§ TEXT SECTION:
Embodiments of the present disclosure are applicable to various security monitoring scenarios. For different security monitoring scenarios, it is only needed to set up corresponding abnormal behavior action libraries. For example, the embodiments of the present disclosure may be applied to a workplace such as a factory or an office building, or to a home scenario.
In an exemplary embodiment, taking balcony abnormal behavior monitoring as an example, to determine whether an action is secure, an insecure action(s) needs to be defined first.
Here, in this embodiment, four types of actions are defined as insecure actions, namely climbing (FIG. 7a ), climbing up (FIG. 7b ), breaking in (FIG. 7c ) and falling (FIG. 7d ).
A climbing behavior and a climbing up behavior are the same type of climbing action, and determined from two perspectives. For example, when a person's foot exceeds a certain height (e.g. 0.3 meters), it is considered that the climbing behavior occurs and then an alarm is triggered. The climbing up behavior may refer to that when a person's head appears at a place higher than a normal height of a common person, such as 2 meters, it is considered that the climbing up behavior occurs and an alarm is triggered. In a sense, the two behaviors may coincide, or may not coincide. For example, when a child climbs to a certain height above 0.3 meters and below 2 meters, the climbing behavior will be triggered, but the climbing up behavior will not be triggered. If an adult climbs to a certain height, but a camera does not detect this person's foot due to obstruction of clothing or other things, but detects a head in a region above 2 meters, a climbing up event will be triggered instead of a climbing event. If the foot is above 0.3 meters and the head is in a space above 2 meters when climbing, both the climbing event and the climbing up event will be triggered, causing an alarm.
(a) Climbing Behavior
In a balcony monitoring picture, if someone climbs a railing, window, etc., an early warning of the climbing event may be popped up on a mobile phone. A schematic diagram of climbing is shown in FIG. 7 a.
In an example, an action of both feet being off the ground and the body pose being climbing up may be defined as the climbing action. A rule set for this action may be that a region, at a direction near outdoor of the balcony, from at a certain height (e.g., 0.3 meters, which may be set by the user) from the ground to a ceiling is set as a warning region, and if it is determined that a leg appears in this region, the action is determined as a climbing action. This type of alarm usually does not have misjudgment.

§ PARTS OF THE EXERCISE:
1: In the balcony monitoring text, what example height does a person's head have to appear above for the climbing up behavior to be triggered?
2: List every type of action that the balcony monitoring text defines as insecure.

§ SOURCE MATERIAL:
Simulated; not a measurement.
{"formula": "CrPt12Cu3", "space_group": "P4/mmm", "property": "electric field gradients and quadrupole couplings", "method": {"name": "r²SCAN", "program": "our DFT code", "known_error": "In our tests on 74 crystals, none a known magnet or with a U, 83 quadrupole couplings lay typically 10% from the measured ones, but small ones can be far off, and in four salts with nearly degenerate d orbitals Fe's Mössbauer splittings were mostly 1.6 to 3 times too large."}, "notes": ["The gradients are for atoms at rest. Vzz is the tensor's principal value of largest size. A coupling is the size of eQVzz/h, for the isotope's tabulated quadrupole moment Q (Stone, IAEA, INDC(NDS)-0833, 2021). A site's number counts its element's sites in the structure's order. The gradients are calculated with harder PAW data than usual, which can change the gradients at elements other than Pt by about a tenth.", "Spin–orbit coupling is left out, which can move the gradients at and beside Pt. In our tests it moved some heavy elements' by next to nothing, and Bi's in Bi₂Se₃ by over half.", "The gradients are those of the magnetic state, whose order, uneven filling of the orbitals or slight distortion can give a site a gradient or an asymmetry that the structure's symmetry forbids. Where it makes a site's atoms differ, the largest is given. An NQR line leaves out the hyperfine field of that order, which would split it.", "The remaining notes are on the crystal's structure and ground state.", "r²SCAN puts the magnetic metals Cr, Fe and Co too low in energy beside many of their compounds, so one that has been made can seem unstable, most of all where that element is among its competing phases.", "r²SCAN can give a metal moments that are too large, or that the real one lacks, and can choose the wrong order."], "caution": "Some of these results are doubtful; see the notes after them.", "values": {"sites": {"Cr": {"Vzz_1e21_V_per_m2": 1.42, "asymmetry": 0.0, "isotope": "53Cr", "quadrupole_coupling_size_MHz": 5.15, "highest_NQR_line_MHz": 2.58}, "Cu1": {"Vzz_1e21_V_per_m2": null}, "Cu2": {"Vzz_1e21_V_per_m2": 0.3, "asymmetry": 0.0, "isotope": "63Cu", "quadrupole_coupling_size_MHz": 1.62, "highest_NQR_line_MHz": 0.808}}}, "structure": {"cell": {"a": 3.878, "c": 15.453}, "sites": [["Cr", "1a", 0, 0, 0], ["Pt", "1c", 0.5, 0.5, 0], ["Pt", "1d", 0.5, 0.5, 0.5], ["Pt", "2h", 0.5, 0.5, 0.251], ["Pt", "4i", 0, 0.5, 0.1258], ["Pt", "4i", 0, 0.5, 0.3756], ["Cu", "1b", 0, 0, 0.5], ["Cu", "2g", 0, 0, 0.2519]], "relaxed_in": "r²SCAN", "starting_structure": "a calculated one from the Alexandria database"}, "ground_state": {"method": "r²SCAN", "program": "our DFT code", "energy_above_hull_meV_per_atom": 3, "magnetic_order": "antiferromagnetic"}, "notes_on_the_results": {"notes": ["In 10²¹ V/m², Vzz comes out as −0.13 (asymmetry 0.00) at Cu1. That isn't given as a value, since it changes much with the k-points.", "At Pt3, a coarser mesh of k-points changes the gradient by 9%.", "At Pt4, a coarser mesh of k-points changes the gradient by 8%.", "By Löwdin's projections, Pt1's d orbitals hold 8.97 electrons, and dxy + dx²−y² − (dxz + dyz)/2 − dz² is +0.06, with z along the axis of Vzz; Pt4's d orbitals hold 8.98 electrons, and dxy + dx²−y² − (dxz + dyz)/2 − dz² is +0.08, with z along the axis of Vzz; Pt5's d orbitals hold 9.00 electrons, and dxy + dx²−y² − (dxz + dyz)/2 − dz² is +0.10, with z along the axis of Vzz. These counts move charge from anions to cations, so they compare only between sites with like neighbours, and to about 0.03 electron. A positive imbalance makes Vzz more positive, but uneven p orbitals, which aren't counted, often outweigh it.", "The gradient at Pt1, Pt2, Pt3, Pt4 and Pt5 is what is left of large parts that cancel. In our repeats of gradients over 0.3 × 10²¹ V/m² that passed our other checks, our DFT code's and VASP's sizes differed by over a quarter at 3 of 36 sites of Pd and 12 of 55 of Pt.", "At Cr and Cu2, a coarser mesh of k-points may change the gradient by up to a quarter, or by 0.04 × 10²¹ V/m² where it is small."]}, "run_times": {"this_property": ["Our DFT code, r²SCAN single point with electric field gradients, 2 runs (32 atoms, spin-polarised, 800 eV cutoff): 2.3 min (256 k-points) and 2.9 min (128 k-points) on 16 vCPUs.", "Our DFT code, r²SCAN single point (32 atoms, 324 k-points, spin-polarised): 3.8 min on 16 vCPUs (Intel Xeon).", "Together these used 2.4 vCPU-hours."]}}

§ EXPECTED RESULTS:
1: 2 meters

2: Climbing, climbing up, breaking in, falling